Text excerpt:
····················

Stellenbosch University is the latest institution of higher learning to attract the spotlight of the transformation and decolonisation debate. Last month, the Open Stellies organisation released Luister– a short documentary depicting the inflictions of institutional racism on students at Stellenbosch University. Since then, Stellenbosch University has continued to be the focal point of reference for racial debates across the country. The attention which the documentary has brought to the university has made it uncomfortable, causing a peculiar reaction from certain students at the university. This reaction can be identified as the #IAmStellenbosch campaign. The campaign seeks to materialistically erase the Stellenbosch University’s racial transgressions. The campaign involves amateur portraits of students who smile and pose with handwritten statements which are meant to represent the diverse culture of the campus.
The #IAmStellenbosch campaign is microcosmic mimicry of the reckless, offensive and violent way which the Rainbow Nation project attempted to feign a perfect society.
Reproducing Hegemony via Cultural Annihilation
The personal narratives offered by the individuals portrayed in the #IAmStellenbosch campaign do more damage than good to the ideal of diversity.
Each narrative indirectly works to complement one another in concomitant ways. An accurate example of this can be demonstrated if one places a white individual and a “non-white” individual who both claims not to see colour, in a society such as Stellenbosch University.
Based on assessing the collection of narratives portrayed in this campaign, a white person (or a person who identifies with the dominant hegemony) is likely to not to see colour for two reasons: (1) Claiming not to see race is fuelled by the fear of being perceived as political or radical as a consequence of having an interest in race relation. This fear heightens the anxiety of this individual is very likely to face being perceived as an invaluable member of the dominant hegemony, at best. Or being a traitor of the hegemony, at worst. (2) Claiming non-racialism absolves one from the responsibility of acknowledging South Africa’s cultural diversities which are carried by individuals as social currency.
A Black person (or a person who is not inherently a part of the dominant hegemony) is likely to claim not to see colour for two reason: (1) Claiming non-racialism as a black person in a Stellenbosch University/South Africa context grants that particular black individual with the opportunity to navigate environments which are inherently foreign. As the processes of navigating these spaces continues, one’s Black/’Otherred’ identity becomes less of a holistic representation of this individual’s entity and more of a prerequisite access card to these spaces. (2) Claiming non-racialism is an outfit which easily appeases the eyes of whiteness. Accepting both non-racialism and intersectionality is conceptually inane and practically unachievable. This is why non-racialism falls in the trap of being a one-way ticket to hegemonic assimilation.

····················

Assignment:
Check these statements against the text on the #IAmStellenbosch campaign, answering yes or no for each and quoting the exact words that decide it: (a) Luister was released by Stellenbosch University itself; (b) the students in the campaign's portraits pose with handwritten statements; (c) the personal narratives in the campaign do the ideal of diversity more good than damage.

Recorded information:
····················

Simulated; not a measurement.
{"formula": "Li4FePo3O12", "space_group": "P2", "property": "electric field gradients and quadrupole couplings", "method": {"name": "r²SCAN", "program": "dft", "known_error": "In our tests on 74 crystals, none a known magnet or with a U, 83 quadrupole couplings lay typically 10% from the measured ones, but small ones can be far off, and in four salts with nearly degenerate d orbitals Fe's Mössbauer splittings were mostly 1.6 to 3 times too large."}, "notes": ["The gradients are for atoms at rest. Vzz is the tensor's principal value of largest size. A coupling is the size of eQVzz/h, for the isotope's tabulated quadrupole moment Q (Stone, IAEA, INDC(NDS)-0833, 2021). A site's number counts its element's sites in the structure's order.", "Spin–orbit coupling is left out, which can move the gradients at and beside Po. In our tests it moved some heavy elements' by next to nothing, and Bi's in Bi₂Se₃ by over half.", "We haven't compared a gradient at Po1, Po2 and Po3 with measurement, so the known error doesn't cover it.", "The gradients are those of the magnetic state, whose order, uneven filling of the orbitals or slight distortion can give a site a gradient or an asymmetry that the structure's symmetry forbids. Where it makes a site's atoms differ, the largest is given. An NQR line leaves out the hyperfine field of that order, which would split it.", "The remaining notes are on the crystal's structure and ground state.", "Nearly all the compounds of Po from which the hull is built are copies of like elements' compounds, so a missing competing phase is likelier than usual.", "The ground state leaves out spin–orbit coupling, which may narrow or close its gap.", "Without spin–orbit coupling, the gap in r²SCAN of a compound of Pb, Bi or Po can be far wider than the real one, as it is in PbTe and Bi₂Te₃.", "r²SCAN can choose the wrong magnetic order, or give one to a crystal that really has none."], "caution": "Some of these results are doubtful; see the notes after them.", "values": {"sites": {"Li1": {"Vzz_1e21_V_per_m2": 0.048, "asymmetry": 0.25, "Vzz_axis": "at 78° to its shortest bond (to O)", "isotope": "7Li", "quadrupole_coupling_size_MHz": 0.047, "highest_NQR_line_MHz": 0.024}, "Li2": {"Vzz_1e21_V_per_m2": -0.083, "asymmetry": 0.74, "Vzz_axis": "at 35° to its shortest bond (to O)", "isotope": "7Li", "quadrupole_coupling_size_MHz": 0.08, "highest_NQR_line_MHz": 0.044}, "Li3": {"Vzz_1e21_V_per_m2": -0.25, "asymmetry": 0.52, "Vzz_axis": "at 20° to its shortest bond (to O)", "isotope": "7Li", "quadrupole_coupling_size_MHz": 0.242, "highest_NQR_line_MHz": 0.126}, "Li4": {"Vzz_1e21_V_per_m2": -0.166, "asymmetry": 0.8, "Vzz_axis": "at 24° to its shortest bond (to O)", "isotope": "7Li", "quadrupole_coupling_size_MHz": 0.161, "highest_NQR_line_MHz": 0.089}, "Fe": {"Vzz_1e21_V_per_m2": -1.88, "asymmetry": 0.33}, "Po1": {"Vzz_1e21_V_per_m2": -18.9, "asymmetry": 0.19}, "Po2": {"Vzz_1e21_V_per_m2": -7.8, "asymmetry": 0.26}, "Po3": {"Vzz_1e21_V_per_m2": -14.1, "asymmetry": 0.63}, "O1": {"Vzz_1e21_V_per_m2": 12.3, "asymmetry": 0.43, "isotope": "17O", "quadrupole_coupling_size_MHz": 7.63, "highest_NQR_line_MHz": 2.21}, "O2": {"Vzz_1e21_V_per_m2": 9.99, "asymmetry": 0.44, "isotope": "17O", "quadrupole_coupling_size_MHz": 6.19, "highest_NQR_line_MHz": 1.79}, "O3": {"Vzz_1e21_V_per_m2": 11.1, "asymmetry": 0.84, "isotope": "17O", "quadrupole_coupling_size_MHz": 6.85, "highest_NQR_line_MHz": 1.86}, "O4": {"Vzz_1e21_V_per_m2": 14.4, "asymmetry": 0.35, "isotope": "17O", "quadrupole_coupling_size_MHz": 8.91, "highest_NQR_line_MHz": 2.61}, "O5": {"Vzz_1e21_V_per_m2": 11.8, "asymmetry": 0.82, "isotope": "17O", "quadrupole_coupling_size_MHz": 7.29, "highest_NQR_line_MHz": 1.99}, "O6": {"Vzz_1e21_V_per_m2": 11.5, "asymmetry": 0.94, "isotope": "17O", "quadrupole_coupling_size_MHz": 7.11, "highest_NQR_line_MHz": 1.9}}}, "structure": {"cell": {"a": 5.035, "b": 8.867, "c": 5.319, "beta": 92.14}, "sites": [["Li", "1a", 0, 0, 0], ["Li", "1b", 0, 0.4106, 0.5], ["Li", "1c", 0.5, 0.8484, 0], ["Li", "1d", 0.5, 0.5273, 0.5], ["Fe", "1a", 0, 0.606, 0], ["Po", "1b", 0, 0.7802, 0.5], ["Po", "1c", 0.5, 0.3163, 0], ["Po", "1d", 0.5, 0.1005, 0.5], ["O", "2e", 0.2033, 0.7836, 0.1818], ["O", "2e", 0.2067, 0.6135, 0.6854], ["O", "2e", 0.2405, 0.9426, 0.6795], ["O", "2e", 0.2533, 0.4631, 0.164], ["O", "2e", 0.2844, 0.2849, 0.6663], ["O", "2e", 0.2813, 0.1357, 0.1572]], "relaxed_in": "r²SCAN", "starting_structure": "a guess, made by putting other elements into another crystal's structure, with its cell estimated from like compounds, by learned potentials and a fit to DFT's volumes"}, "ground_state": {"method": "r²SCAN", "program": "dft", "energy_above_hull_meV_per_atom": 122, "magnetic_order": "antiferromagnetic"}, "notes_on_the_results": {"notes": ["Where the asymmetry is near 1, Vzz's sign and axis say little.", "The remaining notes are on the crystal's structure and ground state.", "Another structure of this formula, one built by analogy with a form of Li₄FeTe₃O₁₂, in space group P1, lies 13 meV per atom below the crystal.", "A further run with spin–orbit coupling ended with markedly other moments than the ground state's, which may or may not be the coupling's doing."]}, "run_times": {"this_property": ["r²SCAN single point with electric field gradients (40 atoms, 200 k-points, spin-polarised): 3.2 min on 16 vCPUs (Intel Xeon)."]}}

····················

Response box:
(a) No: "the Open Stellies organisation released Luister"
(b) Yes: "students who smile and pose with handwritten statements"
(c) No: "do more damage than good to the ideal of diversity"